We know you’re used to hearing hot leaks and new sounds in this space, but we’re having a hard time relegating the latest archival King Crimson release from DGM Live to “Dust This Off” status. It’s not just that prog rock is in vogue (see: Mastodon, Coheed and Cambria, the Mars Volta, etc.). No, the real reason we had to share this version of “The Great Deceiver,” recorded on April 29, 1974 at the Stanley Warner Theatre in Pittsburgh, is that it’s just harder, gutsier and bolder than much of what crosses our desks.
This show was long among this particular lineup’s most-bootlegged gigs, at least until guitarist and not-bandleader Robert Fripp included most of it (from pristine multitrack sources) in the groundbreaking 1992 box set The Great Deceiver. The complete show—uncut save for one tape drop—was released for the first time on Monday as a download.

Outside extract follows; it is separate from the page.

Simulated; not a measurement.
{"formula": "Cs3KHg2Cl8", "space_group": "P-3m1", "property": "refractive index and optical absorption", "method": {"name": "r²SCAN+rVV10 by independent particles, moved to HSE06's gap, without excitons, local fields, phonons or spin–orbit coupling", "program": "dft", "known_error": "In our tests on 54 crystals with direct gaps over 1.2 eV, it missed the refractive index measured below the gap by 3% on average, while Abbe numbers were about a quarter too high, and absorption near the edge was often only half the measured."}, "notes": ["If p, d or f levels of Hg form a band edge, spin–orbit coupling mixes them, which can shrink the spread between polarisations.", "The onsets rest on HSE06's gap, which is too narrow in such halides, and leave out excitons, which lower a real edge and so take back part of that error. In our tests on five, that gap lay from 1.5 eV under the measured edge of absorption to 0.3 above it.", "The remaining notes are on the crystal's structure and ground state.", "The gap of a halide in r²SCAN+rVV10 is typically 25 to 35% too narrow, by our tests."], "caution": "Some of these results are doubtful; see the notes after them.", "values": {"refractive_index_at_long_wavelengths": 1.68, "electronic_permittivity": 2.82, "refractive_index_at_589_nm": 1.71, "refractive_index_at_589_nm_by_polarisation": {"across c": 1.68, "along c": 1.77}, "birefringence_at_long_wavelengths": 0.078, "birefringence_at_589_nm": 0.085, "abbe_number": 31, "onset_of_direct_absorption_at_1_per_μm_eV": 4.48, "onset_above_band_gap_eV": 0.01, "onset_of_direct_absorption_at_10_per_μm_eV": 4.93, "direct_absorption_at_589_nm_per_μm": 0, "efficiency_of_an_ideal_solar_cell_0.5_μm_thick_by_direct_absorption_percent": 0.0}, "structure": {"cell": {"a": 7.531, "c": 9.934}, "sites": [["Cs", "1a", 0, 0, 0], ["Cs", "2d", "1/3", "2/3", 0.3981], ["K", "1b", 0, 0, 0.5], ["Hg", "2d", "1/3", "2/3", 0.8276], ["Cl", "2d", "1/3", "2/3", 0.0679], ["Cl", "6i", 0.167, 0.833, 0.6961]], "relaxed_in": "r²SCAN+rVV10", "starting_structure": "a calculated one from the Alexandria database"}, "ground_state": {"method": "r²SCAN+rVV10", "program": "dft", "energy_above_hull_meV_per_atom": 57, "magnetic_order": "none"}, "notes_on_the_results": {"notes": ["Every transition is moved up by 0.90 eV, which makes the least direct gap 4.47 eV, as in HSE06. That is also its band gap.", "The transition across r²SCAN+rVV10's least direct gap, at Γ, is allowed: its Kane energy 2|p|²/m is 2.63 eV, as a mean over polarisations (3.9 across c and 0.00 along c). That is summed over the 2 transitions within about 0.03 eV of the lowest.", "Some polarisation reaches 1 per μm at 4.47 eV, and at 4.84 eV all of them do, a spread of 0.37 eV. By axis, it is first reached at 4.47 eV across c and 4.84 eV along c.", "Up to 11 eV, the mean ε₂, smoothed by 0.1 eV, has peaks of 2.1 at 5.3 eV, 2.0 at 6.8 eV, 3.4 at 8.7 eV and 3.9 at 10.3 eV.", "Spin–orbit coupling, which is left out, narrows the least direct gap by 0.06 eV, and may move the onsets by as much."]}, "run_times": {"this_property": ["HSE06 single point with band energies (14 atoms, 18 k-points, bands at 2 k-points): 27 s on 16 vCPUs (Intel Xeon).", "r²SCAN+rVV10 single point with independent-particle optics (14 atoms, 36 k-points, 150 bands, k·p interpolation between the k-points): 85 s on 4 vCPUs (Intel Xeon).", "r²SCAN+rVV10 single point with independent-particle optics (14 atoms, 36 k-points, 1 k-point for the optics, 39 empty bands): 56 s on 4 vCPUs (Intel Xeon).", "Together these used 17 vCPU-minutes."]}}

Singer and bassist John Wetton, long before the excesses of Asia, sounds lean and hungry. Bill Bruford, who recently announced his retirement, is heard at his prime, snare-drum beats ringing like gunshots. Violinist David Cross, increasingly squashed by this fierce band, handles the mellotron. And Fripp, in addition to incendiary guitar, provides a pithy single-line observation of his first visit to the Vatican:
Cigarettes, ice cream, figurines of the Virgin Mary.